## Exercise objective
Using the document on designing multi-tenant architectures, answer these three short questions.
1. At which level does multi-tenancy apply in this document, and at which level does it not?
2. What is the first step in choosing an option?
3. Which two kinds of resources count as resource containers?

(Text for analysis)

Designing multi-tenant architectures

This document helps you plan, design, and implement a multi-tenant architecture on Google Cloud by helping you choose between the following approaches:

  1. Same runtime environment for multiple tenants.
  2. One runtime environment for each tenant domain.
  3. One resource container for each tenant domain.

These approaches are listed in increasing order of isolation between tenants, but they're not necessarily mutually exclusive. You can implement a hybrid approach where you choose different options for different workload classes. For example, you can provide a shared runtime environment for multiple tenant domains to a set of tenants, and provide a runtime environment for each tenant domain to another set of tenants.

This document is useful if you need to provision and configure a multi-tenant architecture on Google Cloud, and you want a single administrative entity to be in charge of the multi-tenant architecture. For example, you need to isolate different business units, teams, or users of your infrastructure. Or, you need to deploy existing applications without completely rewriting them. In this document, multi-tenant architecture refers to multi-tenancy at the infrastructure level and not at the application level. For example, you have an application that you want to deploy multiple instances of, where there is one instance per tenant.

This document is also useful if you're evaluating the opportunity to design a multi-tenant architecture that a single administrative entity manages, and you want to explore what it might look like. Choosing one option over the others depends on several factors, and no option is inherently better than the others. Each option has its own strengths and weaknesses. To choose an option, do the following:

  1. Establish a set of criteria to evaluate the different options you have to plan, design, and implement a multi-tenant architecture.
  2. Assess each option against the evaluation criteria.
  3. Choose the option that best suits your needs.

Terminology

The following terms are important for understanding how to design, plan, and implement a multi-tenant architecture on Google Cloud:

  • Runtime environment is an environment where you deploy your workloads.
  • Resource containers are folder resources or project resources.
  • Tenant is an entity that is responsible for operating sets of related workloads in one or multiple runtime environments.
  • Tenant domain is an environment where the resources and workloads belonging to a tenant are clearly distinguishable from resources belonging to other tenants.
  • Administrative isolation guarantees that resources belonging to a tenant domain are logically separated from resources belonging to other tenant domains.
  • Resource consumption isolation guarantees a fair allocation of resources to each tenant domain, and prevents an excessive resource consumption by tenants. Resource consumption isolation implies administrative isolation.

(End Text for analysis)
(Stored data)

the margin. Agreement between methods doesn't show that they're right.", "quantities": [{"quantity": "the lowest temperature at which the precursor by itself goes on depositing its metal, or a carbide, nitride, oxide or phosphide of it, in K", "methods_and_checks": ["Our own mean-field simulations of thermal ALD on one face of the film, every 25 °C from 50 to 650 °C, with rate constants from plane-wave DFT: rev-vdW-DF2's structures and vibrations, and each functional's single points. Doses are 10 Pa of the precursor for 2 s and 100 Pa of each co-reactant for 10 s. optB88-vdW is close kin to rev-vdW-DF2, and RPBE has no dispersion, which can give a molecule a false barrier to landing. The model has only the film's own surface and buries free carbon only where a quantity says so, so it can miss the decomposition that ends a real window. It assumes that by-products never return, so that an uphill cycle can run, that a dose of Si or B limits itself, and that just one layer of a compound film can react in a cycle, and mixes freely. It also assumes that H and a co-reactant's own species don't crowd the precursor's, though in DFT's layers they do. Many windows rest on that, so a note gives rev-vdW-DF2's value with shared crowding where it differs. Each cycle has its own list of steps, whose choice can change a carbon-bearing precursor's growth hundreds of times, and decide whether there is any. A full layer can jam, since a step's products need their whole size in it, which can give a false lack of growth. Growth can be very sensitive to those sizes: making one residue 7% smaller cut one cycle's a hundredfold, and giving fragments that differ only in H their own sizes, in place of one, moved some onsets by over 200 K, in several functionals alike. Growth counts as the film's where it's near its composition, the precursor doesn't go on depositing with its residues, and no one foreign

(End Stored data)

## Worked solution
1. It applies at the infrastructure level and not at the application level.
2. Establish a set of criteria to evaluate the different options you have to plan, design, and implement a multi-tenant architecture.
3. Folder resources and project resources.